From my vantage point I could see ancient riverbeds as brown, cracked, and dry as the heels of a Zimbabwean bushwoman. Apricot mists of dust hanging low over barren valleys. A stray wisp of cloud. A road, needle thin and orange, notable only because of its inflexibility. Dunes the shape of continents and the size of small countries, vast carmel canyons and dramatic cliffs, deceptively smooth peach-colored expanses like frozen lakes in a Michigan winter. Brown fingers clawing toward the western horizon. Giant chicken scratches from a land beyond the beanstalk. Papaya-colored waves on a stormy sea of sand, the veins on an old woman's hands, broccoli floweretts of stone.

The seatbelt light came on with a ding as a blanket of taupe clouds muted the landscape below to a boring putty. Before long, the clouds thinned and the seatbelt light popped off.

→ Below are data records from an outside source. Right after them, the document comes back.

Simulation summary

We ran HSE06 on r²SCAN geometries on an In atom (bonded to 6 O at 2.13 to 2.33 Å) in a-InGaZnO (In:Ga:Zn = 2:1:1) (sample 5, generated by quenching, no defect introduced) (remark: such values missed their lab check, which had only other elements; a learned potential made the glass) and found that its quadrupole coupling C_Q of ¹¹⁵In is -143 MHz.

When the reaction CH3CH2OH* → CH3CHOH* + H* on Ni(111) is calculated with r²SCAN+rVV10//rev-vdW-DF2 (remark: the same calculation in rev-vdW-DF2 missed its lab check), the activation barrier from the adsorbed reactant is 0.95 eV and the energy of the transition state relative to the gas-phase reactant is 0.12 eV.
Simulation summary

We ran PBEsol on a neutral Rh-on-Nb antisite (site 1 of 3) in RhNb₇ [R3̄m, #166] (calculated in a cell of 32 atoms) and found that its N(E) within ~0.4 eV of EF is 0.875 states/eV per atom. When an AuCs₃Ge₄(100) slab [Pmmn, #59] (10.7 Å thin film) is calculated with r2SCAN, the valence band maximum below the vacuum level is 2.51 eV. When the neutral Co vacancy (next to 6 Co, 3 Ni and 3 Pd) in Ni₂PdCo₃ [P6̄m2, #187] (calculated in a cell of 54 atoms) is calculated with PBEsol (remark: doubtful), the net spin magnetisation per cell is 58.79 Bohr magnetons. When a sheet of Sn3ZnO4 [Amm2] (2 layers) is calculated with HSE06+D3, the theoretical minimum direct energy gap is 2.520 eV. When a Zn-on-Mn substitution in HMnOCl [Cmc2₁, #36] (1 in every 8 substituted) is calculated with r2SCAN, the cell parameter a is 3.474 angstrom, the b-axis length is 6.005 angstrom, the lattice constant c is 10.30 angstrom, the average distance from the dopant site to its 3 nearest neighbors is 2.090 angstrom and the relative change in mean atomic volume is -0.836 %. We ran PBEsol on the neutral Mn vacancy (site 2 of 2) in ordered MnFeCoGa₀.₅Al₀.₅ [P4̄m2, #115] (calculated in a cell of 32 atoms) (remark: doubtful) and found that its mean outward displacement of first-shell atoms from the defect site is -0.029 angstrom and its max. displacement of host atoms is 0.108 angstrom. When a RhCsSe₂(112̄0) slab [P3̄m1, #164] (7.7 Å thin film) is calculated with r2SCAN+D3(BJ)-ATM, the specific surface energy is 0.59 J/m^2. When ordered Hf₀.₇₅Zr₀.₂₅IrSb [P4̄2m, #111] is calculated with r2SCAN, the E_f is -0.75 eV per atom.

Calculated properties

We ran HSE06 on La3In5O12 (Ia-3d) and found that its computed band gap is 3.67 eV. We ran r2SCAN on FeCoSn4 (I422, #97) and found that its computed band gap is 0.00 eV.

I'm quite certain I spied a plateau the shape of a stegasaurus--the jolly kind, round and friendly like an illustration from a toddler's book.

At last we popped out over a sheet metal gulf on our way to the Tunisian coastline. A large frighter below looked no bigger than the smallest Battleship gamepiece.

Within minutes we were back over land again, a patchwork of browns crisscrossed by etch-a-sketch roads. At long last, cities and villages became visible. We flew over dotted fields and terraced farms. Milk chocolate terrain gave way to a startling dark chocolate canyon. A green lake nestled among rugged hills, its tributaries wandering off to become lost in the valleys, its surface turning white as frosting in the changing sunlight as we passed by.

And then we were over the sandy beaches of the African coast, the Mediterranean waters close to shore a vivid blue-green. October is typically a stormy time in the Mediterranean, and though the clouds were thin, turbulence forced us to 40,000 feet.

Soon we reached the island of Sardinia, water filling in the gaps of its fringed coastline. It's a rugged land, dark as potting soil, smoothing out to a gentle northern coast.

We crossed the European border at Nice on the French Riviera, its beach barely discernable though I know it to be rocky from the afternoon I spent lounging there twenty-six years ago this month, I believe. I've not had a glimpse of France since my semester in Italy with Harding University.

Like a blanket tossed in a heap on the floor, the French Alps mounded below us. I spotted a rainbow among the thin clouds and a mountain peak pushing through the mist. A smaller airplane left its jet trail as it crossed our path far below.

Eventually, jagged treeless peaks rose high above green river valleys, their rocky crags packed with last winter's snow. Finally, low thick clouds hugged the earth like a mantle and only occassionally did a mountain top peek its head out.

The clouds refused to part so that I could see Grenoble, Lyon, Macon, Auxerre, Vaux-le-Vicomte, or even Paris and the English Channel as the onflight map indicated. I couldn't even view London until we dove through the cloud cover just before landing.

Five hours at Heathrow--including a three-hour flight delay--allowed us to reacclimate to Western culture as we enjoyed Starbucks drinks, piped-in contemporary music, a purchased USA Today newspaper, Dr. Pepper for Adrian and Brian, and pizza at an Italian restaurant near our gate.

We were gratefully, brilliantly, amazingly, definitely on our way home.